Humans Rights Act will be gone next. As someone with a son whose right to a family life was broken by NHS (not hyperbole - his case was used as an example by the Parliamentary Joint Committee on Human Rights as an example of a learning disabled person having their rights breached) just another example of a huge step backwards.

Urmstongran Thu 24-Dec-20 19:54:20

This, cut & paste, tonight in The a Telegraph by James Crisp who voted Remain:

“The clock is no longer ticking,” said Michel Barnier in Brussels, finally laying to rest a metaphor he never tired of deploying against Britain.

Despite that, and occasional cross words, there is a real sense of respect between Mr Barnier and David Frost.

The two men couldn’t look more different, or think more differently about global power politics, but they share a mental toughness and determination.

There are already those who are carping that the new Brexit trade deal is a poor replacement for EU membership.

This misses the point. From the moment the UK left the EU on January 31, a zero-tariff, zero-quota trade deal was a substantial improvement on the alternative of WTO terms.

It is true that Britain has made some major concessions, notably in fishing, and some sacrifices, such as the loss of the Erasmus + student exchange programme.

But it is also true, as I argue here, that the final shape of the deal is far closer to the Canada plus that Brexiteers wanted, than the vision pushed by the EU.

Britain will have control over access to its waters in five and a half years. The European Court of Justice will have no role in British affairs. Future governments will be able to diverge from EU rules if they accept the consequences on trade with its major trading partner.

This delivers on the promises of the General Election. The deal is not perfect but compromise is in the nature of any agreement.

David Frost made sovereignty the guiding principle of his negotiating strategy, and both sides will claim victory as they begin to sell the deal to their own sides. Both sides will know that with less than a week to no deal, things could have been much worse.”

?

varian Thu 24-Dec-20 19:50:28

Damage limitation - but still an utter tragedy.

hugshelp Thu 24-Dec-20 19:45:41

Or maybe he waited to the last moment so there's no time to scrutinise it. Basically parliament agrees to Johnson's deal, barely seen, or we have no deal.

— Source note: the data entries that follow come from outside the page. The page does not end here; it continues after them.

Zr6OF5 in C2/m, (131) surface | ML-RPBE | adsorption energy of atomic carbon at the GGA-RPBE level: 0.86 eV
Cd4Pt9Nd(110) in I4/mcm, no. 140 | ML-RPBE | adsorption energy of atomic oxygen at the GGA-RPBE level: 0.72 eV
Al2TiGe(103) in I4/mmm, no. 139 | ML-RPBE | E_ads of CH3 (RPBE): 0.66 eV
SrTa9Nb12Zn6Ga in P3m1, (11-22) surface | ML-RPBE | adsorption energy of atomic oxygen at the GGA-RPBE level: -2.49 eV
YAg2Sn5Te8 in I4/mmm, (100) surface | ML-r²SCAN | oxygen adsorption energy calculated with the r²SCAN functional: 0.61 eV
InCa4N2(130) in Cmcm, no. 63 | an ML model of the study of adsorption in HSE06+D4 (starting from r²SCAN's structures) | energy of adsorption of CO from the D4-corrected HSE06 hybrid functional: -1.78 eV
LaNi6Sn in P4/mmm, (114) surface | ML-RPBE | adsorption energy of atomic hydrogen at the GGA-RPBE level: -0.70 eV
VTa2MgN4(100) in P4_2/mmc, no. 131 | an ML model of the study of adsorption in HSE06+D4 (starting from r²SCAN's structures) | ΔE_ads of H (HSE06-D4): -0.75 eV
Au5Pd6Cr(010) in Immm, no. 71 | an ML model of the study of adsorption in HSE06 (starting from r²SCAN's structures) | E_ads of OH (HSE06): 0.74 eV
Al2Ir3Ta(103) in P4/mmm, no. 123 | an ML model of the study of adsorption in HSE06+D4 (starting from r²SCAN's structures) | energy of adsorption of CO from the D4-corrected HSE06 hybrid functional: -2.61 eV
Au3Pd6Ge(100) in P2_1/m, no. 11 | ML-RPBE | adsorption energy of atomic chlorine at the GGA-RPBE level: -0.42 eV
CoMg5Pd3O9(40-1) in P-1, no. 2 | an ML model of the study of adsorption in HSE06 (starting from r²SCAN's structures) | E_ads of OH (HSE06): 0.82 eV
Ni7Ge4 in Imm2, (001) surface | an ML model of the study of adsorption in HSE06+D4 (starting from r²SCAN's structures) | ΔE_ads of H (HSE06-D4): -0.76 eV
Ni5YSi2(101) in Immm, no. 71 | ML-r²SCAN | hydrogen adsorption energy calculated with the r²SCAN functional: -0.87 eV
Ga6PdSr(001) in P4/mmm, no. 123 | ML-r²SCAN | nitrogen adsorption energy calculated with the r²SCAN functional: -0.06 eV
PdHgLiSi(10-1) in P2_1, no. 4 | an ML model of the study of adsorption in HSE06+D4 (starting from r²SCAN's structures) | energy of adsorption of CO from the D4-corrected HSE06 hybrid functional: -0.74 eV
Zn17ThY(21-1) in P2/m, no. 10 | ML-RPBE | E_ads of CO (RPBE): -0.87 eV
ZrNiO(10-11) in P3m1, no. 156 | ML-RPBE | adsorption energy of atomic hydrogen at the GGA-RPBE level: -0.59 eV
PbHf2S2(0001) in R-3m, no. 166 | ML-RPBE | adsorption energy of atomic nitrogen at the GGA-RPBE level: 0.44 eV
FeSiC4N4(110) in P-43m, no. 215 | an ML model of the study of adsorption in HSE06 (starting from r²SCAN+rVV10's structures) | S adsorption energy (HSE06): 0.15 eV
W4YGe2(010) in Pnnm, no. 58 | an ML model of the study of adsorption in HSE06+D4 (starting from r²SCAN's structures) | energy of adsorption of CO from the D4-corrected HSE06 hybrid functional: -1.72 eV
Ba8Cu2Pd5Zr5(010) in P2/c, no. 13 | ML-RPBE | adsorption energy of atomic nitrogen at the GGA-RPBE level: -1.06 eV
Ti2MoPt in R3m, (0001) surface | an ML model of the study of adsorption in HSE06 (starting from r²SCAN's structures) | E_ads of CO (HSE06): -2.59 eV
ZnTa(01-14) in P-3c1, no. 165 | an ML model of the study of adsorption in HSE06+D4 (starting from r²SCAN's structures) | ΔE_ads of O (HSE06-D4): -2.44 eV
# Learned estimates of DFT results for materials that may not exist (not calculations)

At the ML-r²SCAN level, V3Pt deposited on diamond(111) shows a γ_int of 3.30 J m⁻².

At the ML-r²SCAN level, ZrOs deposited on Si(100), with B segregation shows a γ_int of 0.73 J m⁻².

crystal & space group & theory & electron density of states mass [m_e] \\
\hline
Na5GaSbAs & I4/mcm & ML-r2SCAN+rVV10 & 0.40 \\
Sr$_2$SnF$_6$ (strontium tin fluoride) & Pba2 & ML-r2SCAN & 1.48 \\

varian Thu 24-Dec-20 19:23:54

In 2016 about 25% of the UK population voted for brexit. Since then, quite a lot have died and others have changed their minds, so this brexit nonsense is hardly supported by more that one in five of us.

Nezumi65 Thu 24-Dec-20 19:21:33

For people who love percentages and the people’s voice etc poll after poll recently has found that people think it would have been better to stay.

I guess if we get those sunlit uplands promised then that may swing back again. If not & Northern Ireland and Scotland pull away (both have already started their campaigns) then the numbers who think we should have stayed will grow.

We’ll see over the next few year.

From a purely information point of view -
Does anyone know what is happening with the City? Nothing seems to have been sorted about that and it’s pretty important for the U.K. GDP! I can’t work out whether it’s all still to be sorted.

petra Thu 24-Dec-20 19:19:14

Nezumi65
I did post @ 15.37 that I had opened a lovely bottle of English sparkling wine. Cheers ???

varian Thu 24-Dec-20 19:14:59

No-one could tell you that Nezumi65

Things will get worse for everyone except for a tiny number of billionaire currency speculators and the vultures of disaster capitalism.

Lucca Thu 24-Dec-20 19:14:29

MayBee70

Lucca

The joy and whooping remind me of a hunt in full cry!! Hilarious reaction.

It was embarrassing in comparison to the dignified speech given by Ursula Von der Leyan but I wouldn’t have expected gravity or dignity from the PM.

I meant on here !!

Nezumi65 Thu 24-Dec-20 19:12:47

Maybe now someone can tell me how things will get better for the average man on the street.